### Selected passage
[Start of section]

Replacing a failed disk in a stand-alone Storage Spaces with Mirror Accelerated Parity

Introduction

I use Storage spaces in various environments for several use cases, even with clients (see Move Storage Spaces from Windows 8.1 to Windows 10). In this blog post, we’ll walk through replacing a failed disk in a stand-alone Storage Spaces with Mirror Accelerated Parity. have a number of DELL R740XD stand-alone servers with a ton of storage that I use as backup targets. See A compact, high capacity, high throughput, and low latency backup target for Veeam Backup & Replication v10 for a nice article on a high-performance design with such servers. They deliver the repositories for the extents in Veeam Backup & Replication Scale-out Backup Repositories. They have MVME’s for the performance tier in Storage Spaces with Mirror Accelerated Parity.

Even with the best hardware and vendor, a disk can fail and yes, it happened to one of our NVME drives. Reseating the disk did not help and we were one disk shot in device manager. So yes the disk was dead (or worse the bus where it was seated, but that is less likely).

Replacing a failed disk in a stand-alone Storage Spaces with Mirror Accelerated Parity

So let’s take a look by running

Get-PhysicalDisk 

I immediately see that we have an NVME that has lost communication, it is gone and also no longer displays a disk number. It seems to be broken.

Replacing a failed disk in a stand-alone Storage Spaces with Mirror Accelerated Parity

That means we need to get rid of it in the storage spaces pool so we can replace it.

Getting rid of the failed disk properly

I put the disk that lost communication into a variable

$ProblemDisk = Get-PhysicalDisk | where-object OperationalStatus -like *lost*

We than retire the problematic disk

$ProblemDisk | Set-PhysicalDisk -Usage retired

We then run Get-PhysicalDisk again and yes, we see the disk was retired.

[End of section]

### Task details
In the blog post on replacing a failed disk in Storage Spaces, which variable is the disk that lost communication put into?

### Data records
[Start of section]

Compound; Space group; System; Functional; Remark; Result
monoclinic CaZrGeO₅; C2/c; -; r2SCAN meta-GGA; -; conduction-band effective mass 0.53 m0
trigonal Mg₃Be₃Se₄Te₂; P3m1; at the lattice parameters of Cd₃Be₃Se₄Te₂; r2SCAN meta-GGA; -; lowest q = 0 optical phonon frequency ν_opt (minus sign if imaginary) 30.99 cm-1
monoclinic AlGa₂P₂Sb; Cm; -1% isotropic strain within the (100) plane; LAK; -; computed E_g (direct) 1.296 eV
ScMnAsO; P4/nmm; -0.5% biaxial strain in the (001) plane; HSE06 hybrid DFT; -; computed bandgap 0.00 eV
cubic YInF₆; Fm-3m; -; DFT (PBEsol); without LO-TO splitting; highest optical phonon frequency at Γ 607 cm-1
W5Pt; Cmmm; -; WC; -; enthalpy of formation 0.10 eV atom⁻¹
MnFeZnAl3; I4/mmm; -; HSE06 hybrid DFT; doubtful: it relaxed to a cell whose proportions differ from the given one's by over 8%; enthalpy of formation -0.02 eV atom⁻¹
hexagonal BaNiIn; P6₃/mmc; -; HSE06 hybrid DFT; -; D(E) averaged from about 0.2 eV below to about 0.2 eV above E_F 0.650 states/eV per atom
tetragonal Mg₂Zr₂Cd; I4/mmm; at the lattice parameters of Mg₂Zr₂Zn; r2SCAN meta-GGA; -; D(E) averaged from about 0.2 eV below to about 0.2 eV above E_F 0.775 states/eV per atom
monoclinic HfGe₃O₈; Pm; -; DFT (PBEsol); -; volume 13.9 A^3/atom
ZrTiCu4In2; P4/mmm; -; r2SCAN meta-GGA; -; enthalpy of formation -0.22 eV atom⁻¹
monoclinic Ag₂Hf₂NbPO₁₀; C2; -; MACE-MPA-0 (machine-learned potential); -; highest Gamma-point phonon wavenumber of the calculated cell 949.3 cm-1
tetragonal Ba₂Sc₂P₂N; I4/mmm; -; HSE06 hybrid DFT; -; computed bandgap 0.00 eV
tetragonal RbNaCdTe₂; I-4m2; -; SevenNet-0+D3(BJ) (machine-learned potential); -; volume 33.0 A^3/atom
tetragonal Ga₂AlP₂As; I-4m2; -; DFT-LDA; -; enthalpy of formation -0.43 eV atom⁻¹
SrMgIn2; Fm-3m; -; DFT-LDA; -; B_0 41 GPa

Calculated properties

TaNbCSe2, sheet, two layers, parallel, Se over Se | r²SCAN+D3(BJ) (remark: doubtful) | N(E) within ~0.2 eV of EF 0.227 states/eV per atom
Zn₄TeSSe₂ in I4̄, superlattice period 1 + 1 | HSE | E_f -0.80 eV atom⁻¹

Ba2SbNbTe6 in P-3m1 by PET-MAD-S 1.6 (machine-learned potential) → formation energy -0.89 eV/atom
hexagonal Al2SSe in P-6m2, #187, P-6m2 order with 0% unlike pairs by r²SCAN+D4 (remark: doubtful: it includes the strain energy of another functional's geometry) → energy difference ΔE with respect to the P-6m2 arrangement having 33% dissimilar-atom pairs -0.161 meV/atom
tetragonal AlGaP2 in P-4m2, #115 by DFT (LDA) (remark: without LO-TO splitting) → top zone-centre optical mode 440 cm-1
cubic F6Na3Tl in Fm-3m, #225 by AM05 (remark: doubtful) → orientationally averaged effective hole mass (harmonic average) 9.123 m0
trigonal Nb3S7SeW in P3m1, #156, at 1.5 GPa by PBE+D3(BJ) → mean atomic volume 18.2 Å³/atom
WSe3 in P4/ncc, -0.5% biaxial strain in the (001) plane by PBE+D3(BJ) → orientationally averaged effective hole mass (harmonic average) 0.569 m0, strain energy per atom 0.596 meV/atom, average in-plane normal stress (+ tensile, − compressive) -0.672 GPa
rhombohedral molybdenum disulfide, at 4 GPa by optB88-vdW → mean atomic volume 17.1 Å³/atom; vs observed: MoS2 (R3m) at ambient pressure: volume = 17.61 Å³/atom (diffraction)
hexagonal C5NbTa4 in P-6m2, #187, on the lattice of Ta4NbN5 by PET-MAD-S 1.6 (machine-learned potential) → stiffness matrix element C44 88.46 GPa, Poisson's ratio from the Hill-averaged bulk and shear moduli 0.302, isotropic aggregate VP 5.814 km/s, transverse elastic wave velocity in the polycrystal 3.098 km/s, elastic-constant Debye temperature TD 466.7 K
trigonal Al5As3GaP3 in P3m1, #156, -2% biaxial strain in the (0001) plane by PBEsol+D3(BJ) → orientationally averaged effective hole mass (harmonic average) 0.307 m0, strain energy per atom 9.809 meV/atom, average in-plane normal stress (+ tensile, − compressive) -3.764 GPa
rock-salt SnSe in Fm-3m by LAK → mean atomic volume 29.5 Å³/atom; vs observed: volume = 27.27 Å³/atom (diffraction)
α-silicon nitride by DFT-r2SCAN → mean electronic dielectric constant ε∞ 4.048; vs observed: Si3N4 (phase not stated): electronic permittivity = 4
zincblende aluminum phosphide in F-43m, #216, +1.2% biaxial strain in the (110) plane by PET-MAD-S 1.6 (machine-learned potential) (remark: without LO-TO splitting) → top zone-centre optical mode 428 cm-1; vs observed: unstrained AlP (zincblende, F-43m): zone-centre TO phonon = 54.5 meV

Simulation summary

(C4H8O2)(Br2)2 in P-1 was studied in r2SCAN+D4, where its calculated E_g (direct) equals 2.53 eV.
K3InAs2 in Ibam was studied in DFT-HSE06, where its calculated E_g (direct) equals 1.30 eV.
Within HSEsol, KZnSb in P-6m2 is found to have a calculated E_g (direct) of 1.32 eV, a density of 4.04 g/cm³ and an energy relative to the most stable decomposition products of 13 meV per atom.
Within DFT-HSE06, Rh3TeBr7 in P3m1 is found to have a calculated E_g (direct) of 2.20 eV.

[End of section]

### Result below
$ProblemDisk